Walking from Nivettes in the direction of La Hulpe, passing Lillois and Bois-Seigneur-Isaac, and continuing until one comes to the small town of Hougomont is a journey that is quite sobering even if, like me, you are not fully au fait with the details of early nineteenth-century French military history. Despite the sunny enough day, looking around at the small farm gates and picking one's way across the partially laid roads is made less (or maybe more) engaging due to the fact that the earth you are strolling over is the site of the battle of Waterloo. Stranger still, from one neat farm house emanates turgid 12-bar blues music. Well, I suppose if you have been asked to interview Eugene de la Hot-Croix Bun from T.I.S.M. one almost expects this sort of scenario.

"What a shame," I reflected as I made my way towards the farm yard gate, "that de la Hot-Croix Bun lives in Dingley." So that's where I went to record the interview that follows.

Your new E.P., "Form and Meaning Reach Ultimate Communion" is to be released soon. Is it true that you have played in the Australian Cricket Team?

Eugene de la Hot-Croix Bun (E. de la H.C.B.): I don't want to talk about that.

Ricky Barham retired this year, so why is it that you released "I'm Into Led Zep" despite having never played it live?

E. de la H.C.B.: Sorry, no, I can't comment.

Why is it that the "Meaning" side of your new E.P. is so roughly recorded? And what is the significance of calling one side "Form" and the other "Meaning"? Are you perhaps making a comment about the radical change in recording quality, or is there some lyrical or thematic reason?

E. de la H.C.B.: Look, could you pass me that bottle of eucalyptus rub?

Given that T.I.S.M play so rarely live, how is the band likely to perform on the up coming 6 date, 3 state Big Pig/T.I.S.M. double header tour?

E. de la H.C.B.: Ah, listen, do you mind lacing this up while I get rubbed down?

I have made a short list of the literary allusions in your work, and it is not so short. "T. S. Eliot - He Wanker", a song on your new E.P., in itself alludes to not only the poet but to his using the quote "Mistah Kurtz - he dead" from Joseph Conrad's "Heart of Darkness" in "The Wasteland". In addition, Gerard Manley Hopkins, William Blake, John Keats, James Joyce, D.H. Lawrence, John Donne (amongst others) are all referred to to in your songs. Your own name seems similar to a French nineteenth century painter. How does this part of your music sit with the lyrical obscenity and the disco/pop nature of your music?

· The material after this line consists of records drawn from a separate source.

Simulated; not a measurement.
{"formula": "Ni5InSi", "space_group": "P4/mmm", "property": "relaxed structure and formation energy", "method": {"name": "r²SCAN", "program": "dft", "known_error": "On alloys and other crystals with few anions or none in our tests, it missed measured formation enthalpies by 0.05 eV per atom and volumes by 1.5% on average. Its competing phases and elements may have used any of our builds. Put on one zero, their energies agreed within 0.13 meV per atom in nine of ten, but about one magnetic run in fifty ended in another state."}, "notes": ["A learned potential took the relaxation's first steps, and DFT finished it. No distortion of lower symmetry was looked for, except any that an order of spins or orbitals brings, so the crystal may be unstable against one.", "The hull is built from a list of measured and predicted phases of these elements, in the same method. Most of those were relaxed by a learned potential and then loosely by DFT, which in a few left the potential's cell as it was.", "In our tests the cohesive energies of 22 transition metals missed by 0.4 eV per atom on average, and a compound carries its elements' errors in proportion.", "The states at the Fermi level are averaged over about 0.1 eV.", "A label such as Ni1 counts that element's sites, in the structure's order.", "Our list of phases has no other structure of this formula, so none was compared.", "This is the lowest state found from eight collinear starts."], "values": {"formation_energy_eV_per_atom": -0.204, "energy_above_hull_meV_per_atom": 109, "cohesive_energy_eV_per_atom": 4.54, "band_gap_eV": 0.0, "states_at_fermi_level_per_eV_per_atom": 0.7, "unenhanced_sommerfeld_coefficient_mJ_per_K2_per_mol_of_atoms": 1.65, "density_g_per_cm3": 8.35, "volume_Å3_per_atom": 12.4, "magnetic_order": "none", "dimensions_of_bonding": 3, "is_polar": false, "nearest_neighbours_Å": {"Ni–Si": 2.26, "Ni–In": 2.62}, "neighbours": {"Ni1": "4 In at 2.62 Å and 8 Ni at 2.63 Å [cuboctahedron]", "Ni2": "2 Si at 2.26 Å (110° apart), 7 Ni (1 at 2.61, 4 at 2.62 and 2 at 2.63 Å) and 2 In at 2.63 Å", "In": "12 Ni (4 at 2.62 and 8 at 2.63 Å) [cuboctahedron]", "Si": "8 Ni at 2.26 Å [cube]"}, "shortest_distances_of_other_pairs_Å": {"In–In": 3.7, "Si–Si": 3.7}, "lowest_mixture_of_other_formulas": [{"formula": "Ni3Si", "space_group": "Pm-3m", "share_of_atoms": 0.571, "formation_energy_eV_per_atom": -0.437, "structure_is_from": "the Materials Project"}, {"formula": "NiIn", "space_group": "P6/mmm", "share_of_atoms": 0.286, "formation_energy_eV_per_atom": -0.222, "structure_is_from": "the Materials Project"}, {"formula": "Ni", "share_of_atoms": 0.143}], "energy_above_that_mixture_meV_per_atom": 109}, "structure": {"cell": {"a": 3.698, "c": 6.346}, "sites": [["Ni", "1a", 0, 0, 0], ["Ni", "4i", 0, 0.5, 0.2946], ["In", "1c", 0.5, 0.5, 0], ["Si", "1b", 0, 0, 0.5]], "relaxed_in": "r²SCAN", "before_relaxation": {"source": "a calculated one from the Alexandria database", "space_group": "P4/mmm", "cell": {"a": 3.741, "c": 6.413}, "sites": [["Ni", "1a", 0, 0, 0], ["Ni", "4i", 0, 0.5, 0.2954], ["In", "1c", 0.5, 0.5, 0], ["Si", "1b", 0, 0, 0.5]]}}, "notes_on_the_results": {"notes": ["The formation energy is relative to ferromagnetic fcc Ni, tetragonal In and diamond Si.", "The relaxed crystal is itself among the listed phases, one built by analogy with a form of Pt₅InSi."]}, "run_times": {"relaxation_and_ground_state": ["The learned potential PET-OMat, first guess at the structure, which DFT may not use (7 atoms): 7 s on 4 vCPUs (Intel Xeon).", "r²SCAN single point, 14 runs: from 8 s (7 atoms, 384 k-points, light settings) to 47 s (7 atoms, 980 k-points, spin-polarised) on 4 vCPUs (Intel Xeon), summing to 4.3 min.", "r²SCAN relaxation (7 atoms, 392 k-points, 5 steps): 15 s on 4 vCPUs (Intel Xeon).", "r²SCAN single point with band energies (7 atoms, 486 k-points, bands at 233 k-points): 20 s on 4 vCPUs (Intel Xeon).", "Together these used 20 vCPU-minutes."]}}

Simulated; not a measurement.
{"formula": "Mg2NF", "space_group": "R-3m", "property": "electric field gradients and quadrupole couplings", "method": {"name": "r²SCAN", "program": "dft", "known_error": "In our tests on 74 crystals, 83 quadrupole couplings of various elements lay typically 10% from the measured ones, and within 25% four times in five, though small ones can be far off."}, "notes": ["The gradients are for atoms at rest. Vzz is the tensor's principal value of largest size. A coupling is the size of eQVzz/h, for the isotope's tabulated quadrupole moment Q (Stone, IAEA, INDC(NDS)-0833, 2021).", "The remaining notes are on the crystal's structure and ground state.", "The gap in r²SCAN is typically 20 to 30% too narrow, by our tests."], "values": {"sites": {"Mg": {"Vzz_1e21_V_per_m2": 2.53, "asymmetry": 0.0, "isotope": "25Mg", "quadrupole_coupling_size_MHz": 12.2, "highest_NQR_line_MHz": 3.66}, "N": {"Vzz_1e21_V_per_m2": 2.57, "asymmetry": 0.0, "Vzz_axis": "along c", "isotope": "14N", "quadrupole_coupling_size_MHz": 1.27, "highest_NQR_line_MHz": 0.954}, "F": {"Vzz_1e21_V_per_m2": -1.75, "asymmetry": 0.0}}}, "structure": {"cell": {"a": 3.156, "c": 15.281}, "sites": [["Mg", "6c", 0, 0, 0.2668], ["N", "3a", 0, 0, 0], ["F", "3b", 0, 0, 0.5]], "relaxed_in": "r²SCAN", "starting_structure": "a calculated one from the Alexandria database"}, "ground_state": {"method": "r²SCAN", "program": "dft", "energy_above_hull_meV_per_atom": 104, "magnetic_order": "none"}, "notes_on_the_results": {"notes": ["By Löwdin's projections, N's p orbital along the axis of Vzz holds 1.69 electrons, and the two across it 1.74 each on average. These counts move charge from anions to cations, so they compare only between sites with like neighbours, and to about 0.03 electron. In our tests an imbalance of under 0.2 electron followed the gradient poorly.", "The remaining notes are on the crystal's structure and ground state.", "Another structure of this formula, one from the Materials Project in space group I4_1/amd, lies 100 meV per atom below the crystal."]}, "run_times": {"this_property": ["r²SCAN single point with electric field gradients (4 atoms, 864 k-points): 3 s on 4 vCPUs (Intel Xeon).", "r²SCAN single point (4 atoms, 864 k-points): 3 s on 4 vCPUs (Intel Xeon).", "Together these used 24 vCPU-seconds."]}}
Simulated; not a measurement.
{"formula": "VW2", "space_group": "Fmmm", "property": "orbital make-up of the electronic states", "method": {"name": "r²SCAN, with Löwdin's projections of the states", "program": "our DFT code", "known_error": "In our tests on 61 crystals, our DFT code and VASP agreed within 0.05 eV on a centre and 1 point on a share nine times in ten, but another choice of orbitals often changes a share by 10 to 60% of itself, and typically moves a centre by 0.1 eV, or by 0.3 for an early metal's d and 0.7 for a metal's p."}, "notes": ["Our DFT code projects the states on free atoms' orbitals, made orthogonal by Löwdin's method, and our own script averages over energy, so counts and shares are approximate.", "A shell's centre is the mean energy of the middle 80% of its filled states, over all its element's atoms, and its marks are the means around their 10% and 90% points. Its count includes its share of the bonds, so a formally empty shell has one too.", "Energies are from the Fermi level, and states are counted down to −17 eV. A shell may have gaps between its marks, so its centre is a mean and needn't be a level. Weight in a distant band can pull a mark far out, and the centre too.", "Densities of states are of both spins, and are converged to about 5%, except beside narrow peaks and in dips. Those at the Fermi level are averaged over about 0.1 eV, so beside a steep edge they take in its tail.", "The rest of the states lies in shells that aren't named, such as most elements' outer s, or in no orbital, as between the atoms. Most metals' empty p shells aren't projected on, so their neighbours' counts and shares take in part of that weight.", "These states are calculated without spin–orbit coupling, which would split W 5d."], "caution": "The crystal's structure or ground state is in some doubt; see the notes after the results.", "structure": {"cell": {"a": 3.114, "b": 4.456, "c": 13.007}, "sites": [["V", "4a", 0, 0, 0], ["W", "8i", 0, 0, 0.3363]], "relaxed_in": "r²SCAN", "starting_structure": "a calculated one from the Alexandria database"}, "values": {"filled_shells": {"V 3d": {"electrons_per_atom": 3.9, "centre_eV": -1.48, "lower_mark_eV": -3.5, "upper_mark_eV": -0.3}, "W 5d": {"electrons_per_atom": 5.0, "centre_eV": -2.67, "lower_mark_eV": -4.8, "upper_mark_eV": -0.9}}, "states_at_the_fermi_level_per_eV_per_atom": 0.54, "mean_states_per_eV_per_atom_in_ranges_from_the_fermi_level": {"−1.5 to 0 eV": 1.16, "−0.3 to 0 eV": 0.76, "0 to 0.3 eV": 0.42, "0 to 1.5 eV": 0.52}, "shares_at_the_fermi_level_percent": {"V 3d": 46, "W 5d": 36, "the rest": 18}, "states_at_the_fermi_level_per_eV_per_atom_of_its_element": {"V 3d": 0.74, "W 5d": 0.29}}, "ground_state": {"method": "r²SCAN", "program": "our DFT code", "energy_above_hull_meV_per_atom": 31, "magnetic_order": "none"}, "notes_on_the_results": {"notes": ["Within 1.5 eV of the Fermi level the density of states, per eV and atom and averaged over about 0.1 eV, is highest (1.52) at −1.15 eV. Within 1.5 eV of the Fermi level it is lowest (0.39) at +0.40 eV.", "The remaining notes are on the crystal's structure and ground state.", "The crystal lies 31 meV per atom above another structure of this formula, one from OQMD in space group I4/mmm."]}, "run_times": {"this_property": ["Our DFT code, r²SCAN single point with density of states (3 atoms, 14×14×14 k-mesh, 26×26×26 k-mesh for the density of states): 17 s on 16 vCPUs (Intel Xeon)."]}}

E. de la H.C.B.: (muttering) No pain, no gain. No pain, no gain. No pain, no gain. Sorry, I'll be dropping back for the kick off and pick up Dunstall at the bounce, or Ayres if Dunstall plays back.

On your new E.P., "Take Your Love" seems to be the song that refutes the implication I made in my last question that T.I.S.M. are only a disco/pop band. There seems to be a whole body of your music that is not seen live. Though many, if not all, of your songs live are basically dance songs, there is another, more enigmatic, almost "studio" song form that you employ. I'm thinking of songs like "Pus of the Dead" from "Great Truckin' Songs of the Renaissance" [transcriber note: Not the 1988 double album!] or "The Love You Take Equals The Love You Make, So Baby Won't You Bang My Box" from "The Vic Hugo Experience - Are You Miserable?" All these songs, songs that the public don't get the chance to hear, seem to make my last question fundamentally misdirected.

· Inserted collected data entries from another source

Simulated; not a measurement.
{"formula": "AuS", "space_group": "C2/c", "property": "orbital make-up of the electronic states", "method": {"name": "r²SCAN, with Löwdin's projections of the states", "program": "our DFT code", "known_error": "In our tests on 61 crystals, our DFT code and VASP agreed within 0.05 eV on a centre and 1 point on a share nine times in ten, but another choice of orbitals often changes a share by 10 to 60% of itself, and typically moves a centre by 0.1 eV, or by 0.3 for an early metal's d and 0.7 for a metal's p."}, "notes": ["Our DFT code projects the states on free atoms' orbitals, made orthogonal by Löwdin's method, and our own script averages over energy, so counts and shares are approximate.", "A shell's centre is the mean energy of the middle 80% of its filled states, over all its element's atoms, and its marks are the means around their 10% and 90% points. Its count includes its share of the bonds, so a formally empty shell has one too.", "Energies are from the Fermi level, and states are counted down to −12 eV, or −17 for S 3p. A shell may have gaps between its marks, so its centre is a mean and needn't be a level. Weight in a distant band can pull a mark far out, and the centre too.", "Densities of states are of both spins, and are converged to about 5%, except beside narrow peaks and in dips. Those at the Fermi level are averaged over about 0.1 eV, so beside a steep edge they take in its tail.", "The rest of the states lies in shells that aren't named, such as most elements' outer s, or in no orbital, as between the atoms. Most metals' empty p shells aren't projected on, so their neighbours' counts and shares take in part of that weight.", "These states are calculated without spin–orbit coupling, which would split Au 5d."], "caution": "The crystal's structure or ground state is in some doubt; see the notes after the results.", "structure": {"cell": {"a": 5.875, "b": 4.577, "c": 6.365, "beta": 108.44}, "sites": [["Au", "4c", 0.25, 0.25, 0], ["S", "4e", 0, 0.0897, 0.25]], "relaxed_in": "r²SCAN", "starting_structure": "a guess, made by putting other elements into a known structure and scaling its cell"}, "values": {"filled_shells": {"Au 5d": {"electrons_per_atom": 9.4, "centre_eV": -4.44, "lower_mark_eV": -6.6, "upper_mark_eV": -2.6}, "S 3p": {"electrons_per_atom": 4.6, "centre_eV": -4.36, "lower_mark_eV": -7.1, "upper_mark_eV": -1.4}}, "states_at_the_fermi_level_per_eV_per_atom": 0.27, "mean_states_per_eV_per_atom_in_ranges_from_the_fermi_level": {"−1.5 to 0 eV": 0.29, "−0.3 to 0 eV": 0.29, "0 to 0.3 eV": 0.25, "0 to 1.5 eV": 0.33}, "shares_at_the_fermi_level_percent": {"S 3p": 58, "Au 5d": 30, "the rest": 12}, "states_at_the_fermi_level_per_eV_per_atom_of_its_element": {"Au 5d": 0.16, "S 3p": 0.32}}, "ground_state": {"method": "r²SCAN", "program": "our DFT code", "energy_above_hull_meV_per_atom": 77, "magnetic_order": "none"}, "notes_on_the_results": {"notes": ["Within 1.5 eV of the Fermi level the density of states, per eV and atom and averaged over about 0.1 eV, is highest (0.58) at +0.90 eV. It stays above half of that from +0.43 to +1.18 eV. Within 1.5 eV of the Fermi level it is lowest (0.014) at the upper end of that range.", "The remaining notes are on the crystal's structure and ground state.", "The crystal's relaxation moved far from the starting structure.", "The crystal lies 77 meV per atom above another structure of this formula, one built by analogy with a form of AuSe, in space group C2/m."]}, "run_times": {"this_property": ["Our DFT code, r²SCAN single point with density of states (4 atoms, 600 k-points, 3,971-point k-mesh for the density of states): 12 s on 16 vCPUs (AMD EPYC)."]}}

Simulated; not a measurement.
{"formula": "CaB12H12", "space_group": "C2/c", "property": "Bader charges", "method": {"name": "r²SCAN, with Bader's analysis of the density", "program": "our DFT code", "known_error": "In our tests on over 100 crystals, our DFT code's and VASP's mean charges of an element differed by 0.01 e in the median, and by about 0.3 e at most, in perchlorates, where our DFT code's match a calculation with all the electrons."}, "notes": ["Sites are numbered by element in the order of the structure's list, and are given only where an element's atoms differ by 0.05 e or more.", "A Bader charge is not an oxidation state: in a salt it's usually smaller, and in an alloy it also counts how the atoms share the space.", "Our own script averages the atoms' charges, and gives any maximum of the density on a bond between two like atoms of a non-metal or metalloid to those atoms.", "The remaining notes are on the crystal's structure and ground state.", "The gap in r²SCAN is typically 20 to 30% too narrow, by our tests."], "values": {"mean_charges_e": {"Ca": 1.62, "B": 0.5, "H": -0.64}, "charges_of_unlike_sites_e": {"B1": 0.56, "B2": 0.43, "B3": 0.53, "B4": 0.62, "B5": 0.43, "B6": 0.45}, "mean_basin_volumes_Å3": {"Ca": 13.4, "B": 6.6, "H": 10.4}}, "structure": {"cell": {"a": 6.922, "b": 12.485, "c": 10.693, "beta": 89.4}, "sites": [["Ca", "4e", 0, 0.1703, 0.25], ["B", "8f", 0.0371, 0.163, 0.5934], ["B", "8f", 0.083, 0.0486, 0.6868], ["B", "8f", 0.0837, 0.2783, 0.6863], ["B", "8f", 0.1586, 0.0917, 0.8378], ["B", "8f", 0.1558, 0.2336, 0.8361], ["B", "8f", 0.2307, 0.1629, 0.7005], ["H", "8f", 0.0679, 0.1628, 0.4833], ["H", "8f", 0.148, 0.0309, 0.1388], ["H", "8f", 0.1448, 0.3599, 0.6427], ["H", "8f", 0.1055, 0.3378, 0.3375], ["H", "8f", 0.2347, 0.2155, 0.1012], ["H", "8f", 0.2297, 0.4575, 0.1013]], "relaxed_in": "r²SCAN", "starting_structure": "a measured one from the Crystallography Open Database"}, "ground_state": {"method": "r²SCAN", "program": "our DFT code", "energy_above_hull_meV_per_atom": 0, "magnetic_order": "none"}, "notes_on_the_results": {"notes": ["The basins leave out 6% of the cell, where the density is under 0.001 electrons per bohr³."]}, "run_times": {"this_property": ["Our DFT code, r²SCAN single point with Bader charges (50 atoms, 81 k-points): 13 s on 16 vCPUs (AMD EPYC)."]}}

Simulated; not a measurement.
{"formula": "AgCuPSe4", "space_group": "I-4", "property": "surface energy and work function", "of": {"face": "(1 0 1)", "terminations": ["half a plane of Se, with Ag at 0.55 Å beneath it as cut", "half a plane of Se, with Se at 1.60 Å and Cu at 1.99 Å beneath it as cut"]}, "method": {"name": "r²SCAN+rVV10 on a slab", "program": "dft", "known_error": "In our r²SCAN tests, work functions were 0.2 eV too low on average and up to 0.7 (37 faces of 16 crystals), and five elements' mean surface energies within 21% of measurement; compounds' are untested."}, "notes": ["The surface stress is rough: in our test on one face of a metal, it went from 0.8 to 1.9 N/m with the mesh and the thickness.", "The cut leaves half of one plane on each side, and a face that ends in a whole plane can have very different values.", "The cut breaks 4.5 Ag–Se (2.61 Å), 1.5 Cu–Se (2.36 Å) and 1.5 P–Se (2.22 Å) bonds per nm², for the two new faces together.", "The slab's two sides differ, so its energy and stress are their means, and any pair of numbers is in the order of the terminations.", "The slab is bare and stoichiometric. A learned potential (PET-OMat) chose its cut and starting positions, from which r²SCAN+rVV10 relaxed it, with its middle held. A reconstruction may have been missed, and no other thickness was tried."], "caution": "Some of these results are doubtful; see the notes after them.", "structure": {"cell": {"a": 6.094, "c": 9.164}, "sites": [["Ag", "2a", 0, 0, 0], ["Cu", "2b", 0, 0, 0.5], ["P", "2c", 0, 0.5, 0.25], ["Se", "8g", 0.2092, 0.2585, 0.3672]], "relaxed_in": "r²SCAN+rVV10", "starting_structure": "a calculated one from the Alexandria database", "slab": {"atoms": 42, "thickness_A": 15.2, "surface_cell": {"a": 6.09, "b": 11.01, "gamma": 90.0}}}, "values": {"mean_surface_energy_J_per_m2": 0.35, "work_function_eV": [5.59, 5.36], "mean_tensile_surface_stress_averaged_over_directions_N_per_m": 0.0, "outer_atoms_move_out_from_slab_middle_A": [{"Se": 0.06}, {"Se": -0.5}]}, "ground_state": {"method": "r²SCAN+rVV10", "program": "dft", "energy_above_hull_meV_per_atom": 45, "magnetic_order": "none"}, "notes_on_the_results": {"notes": ["Relaxing forms new Se–Se bonds of 2.30 Å.", "It moves Ag atoms by up to 2.6 Å, so the values are of a face that has rearranged, and may no longer end as it was cut.", "The atoms of so soft a crystal can stay where the learned potential left them, with forces under the limit, so the outer atoms' moves are unsure.", "Another cut of this face gives 0.32 J/m², as the mean of its two sides."]}, "run_times": {"this_property": ["The learned potential PET-OMat, first guess at the structure, which DFT may not use (7 atoms): 10 s on 4 vCPUs (Intel Xeon).", "The learned potential PET-OMat, screening and relaxations of candidate slabs, 3 runs (at most 96 atoms): from 70 s (1 face) to 4.7 min (13 faces) on 16 vCPUs, summing to 7.1 min.", "r²SCAN+rVV10 relaxation in a fixed cell, 6 runs (cell with vacuum): from 57 s (21 atoms, 36 k-points, 9 steps) to 3.5 min (42 atoms, 24 k-points, 10 steps) on 16 vCPUs (AMD EPYC), summing to 12 min.", "r²SCAN+rVV10 single point, 11 runs: from 33 s (7 atoms, 1,053 k-points) to 2.0 min (42 atoms, 45 k-points, cell with vacuum) on 16 vCPUs (AMD EPYC), summing to 13 min.", "Together these used 8.7 vCPU-hours.", "These runs were for 6 cuts of its faces together."]}}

E. de la H.C.B.: Got any uppers, pal?

Nonetheless, misdirecting the public seems sometimes to be the main aim of your publicity. Comic, obscene, even fascist overtones appear in your work. Incongruity, mixed with an absurdist satiric stance, leaves the audience of T.I.S.M. often wondering if they are satisfied or not. Has T.I.S.M. any real defence against the predicament they may find themselves in of being misinterpreted?

E. de la H.C.B.: I've gotta go now.

What was that siren?

E. de la H.C.B.: (to another) Where's the Magic Macedonian?

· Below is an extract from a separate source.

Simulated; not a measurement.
{"formula": "CuV2S4", "space_group": "Fd-3m", "property": "sound speeds, the Debye temperature, and rough estimates of the thermal conductivity", "method": {"name": "Christoffel's equation for sound, starting from the crystal as relaxed in revTPSS", "program": "VASP 6.6.1", "run_in": "revTPSS", "by_quantity": ["Debye temperature, longitudinal speed of sound, transverse speed of sound: revTPSS, from the elastic constants"], "in_general": "The elastic constants, from strained cells in the ground state's own method, give the speeds and the Debye temperature. Cahill's model gives the conductivity of a glass, and Slack's formula a rough one for the crystal, with no scattering calculated and the anharmonicity guessed from Poisson's ratio. In our test on 51 measured crystals, with r²SCAN's elastic constants, Slack's was typically off by a factor of 2.6, either way. The ground state's own program gives the stresses. Our own scripts fit the elastic constants to them, and apply the published formulas.", "caveats": ["The ground state's runs didn't search the filling of the open d or f shell, so a state of lower energy, perhaps with a gap, may have been missed."]}, "values": {"longitudinal_sound_speed_of_a_polycrystal_in_km/s": 5.82, "shear_sound_speed_of_a_polycrystal_in_km/s": 2.78, "Debye_mean_of_the_sound_speeds_in_km/s": 3.13, "highest_sound_speed_in_any_direction_in_km/s": 5.84, "lowest_sound_speed_in_any_direction_in_km/s": 2.74, "acoustic_impedance_of_a_polycrystal_in_MRayl": 24.1, "Debye_temperature_from_the_elastic_constants_in_K": 364, "least_lattice_thermal_conductivity_at_300_K_by_Cahill's_model_in_W/(m_K)": 0.86, "lattice_thermal_conductivity_at_300_K_by_Slack's_formula_in_W/(m_K)": null}, "structure": {"origin_choice": 2, "cell": {"a": 9.796}, "sites": [["Cu", "8a", 0.125, 0.125, 0.125], ["V", "16d", 0.5, 0.5, 0.5], ["S", "32e", 0.2554, 0.2554, 0.2554]], "relaxed_in": "revTPSS", "starting_structure": "a calculated one from the Materials Project"}, "notes_on_the_results": {"notes": ["Sound, from the elastic constants by VASP's revTPSS: in a polycrystal 5.82 km/s lengthwise and 2.78 in shear, from a bulk modulus of 97.5 GPa, a shear modulus of 32.2 GPa and a density of 4.15 g/cm³. Its acoustic impedance is 24.1 MRayl.", "The three waves' speeds in km/s are 5.79, 2.82 and 2.82 along a. Over all directions they range from 2.74 to 5.84.", "Debye temperature: 364 K, from a mean speed of 3.13 km/s, which is over the single crystal's directions and weights the slowest waves most.", "Cahill's model gives 0.86 W/(m K) at 300 K for the conductivity that its lattice would have as a glass, which is roughly the least that it could have.", "In revTPSS it is a metal, whose electrons carry and scatter heat, so Slack's estimate is left out."]}, "run_times": {"this_calculation": ["The learned potential PET-OMat, finite-difference Hessian to precondition DFT's relaxation, 5 runs (14 atoms): 10 to 11 s each on 4 vCPUs (AMD EPYC), summing to 54 s.", "VASP, revTPSS relaxation in a fixed cell for the elastic constants, 5 runs (14 atoms, 9×9×9 k-mesh, spin-polarised): from 14 min (2 steps) to 2.4 h (3 steps) on 32 vCPUs (AMD EPYC), summing to 7.1 h.", "Together these used 227 vCPU-hours."]}}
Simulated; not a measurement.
{"formula": "Sr2AgCuF8", "space_group": "P-1", "property": "Bader charges", "method": {"name": "r²SCAN+U (U = 3 eV on Cu), with Bader's analysis of the density", "program": "our DFT code", "known_error": "In our tests on over 100 crystals, our DFT code's and VASP's mean charges of an element differed by 0.01 e in the median, and by about 0.3 e at most, in perchlorates, where our DFT code's match a calculation with all the electrons."}, "notes": ["A Bader charge is not an oxidation state: in a salt it's usually smaller, and in an alloy it also counts how the atoms share the space.", "Our own script averages the atoms' charges, and gives any maximum of the density on a bond between two like atoms of a non-metal or metalloid to those atoms.", "The remaining notes are on the crystal's structure and ground state.", "r²SCAN+U can choose the wrong magnetic order, or give one to a crystal that really has none.", "Where Cu is beyond divalent, the gap and the moments can be false: r²SCAN with a U gave both to LaCuO₃, whose films are paramagnetic metals (Wang et al., arXiv:2504.07369, 2025)."], "caution": "The crystal's structure or ground state is in some doubt; see the notes after the results.", "values": {"mean_charges_e": {"Ag": 1.25, "Sr": 1.74, "Cu": 1.4, "F": -0.76}, "mean_basin_volumes_Å3": {"Ag": 16.5, "Sr": 16.4, "Cu": 11.3, "F": 14.9}}, "structure": {"cell": {"a": 4.122, "b": 5.453, "c": 8.227, "alpha": 81.51, "beta": 88.26, "gamma": 81.3}, "sites": [["Ag", "1a", 0, 0, 0], ["Sr", "2i", 0.497, 0.4894, 0.2551], ["Cu", "1b", 0, 0, 0.5], ["F", "2i", 0.0574, 0.2559, 0.7877], ["F", "2i", 0.0584, 0.2185, 0.3031], ["F", "2i", 0.3867, 0.7703, 0.4691], ["F", "2i", 0.4348, 0.7568, 0.974]], "relaxed_in": "r²SCAN+U (U = 3 eV on Cu)", "starting_structure": "a calculated one from the Alexandria database"}, "ground_state": {"method": "r²SCAN+U", "program": "our DFT code", "energy_above_hull_meV_per_atom": 33, "magnetic_order": "ferrimagnetic", "kind_of_order_is_decided_in_this_method": false}, "notes_on_the_results": {"notes": ["The remaining notes are on the crystal's structure and ground state.", "The magnetic order is undecided, since the lowest states are too close to rank with confidence.", "The crystal has moments on Ag, which has no U, and in our tests on such compounds the gap in r²SCAN+U was typically a third of HSE06's."]}, "run_times": {"this_property": ["Our DFT code, r²SCAN+U single point with Bader charges (12 atoms, 216 k-points, spin-polarised): 31 s on 16 vCPUs (AMD EPYC)."]}}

E. de la H.C.B.: Pies. Pies. Pies.

Another: Do it, de la. Do it.

Your stage act. Can I...

E. de la H.C.B.: Pies. Pies. Kill.

The masks tend to imply more than they state. Is there any overt reason for your anonymity?

E. de la H.C.B.: (receding into the distance, yelling) Arrrgghh! Go Boys. Go for it. They're weak as piss. Do it.

Another: Go for it, de la. Do it, fellas. Do it.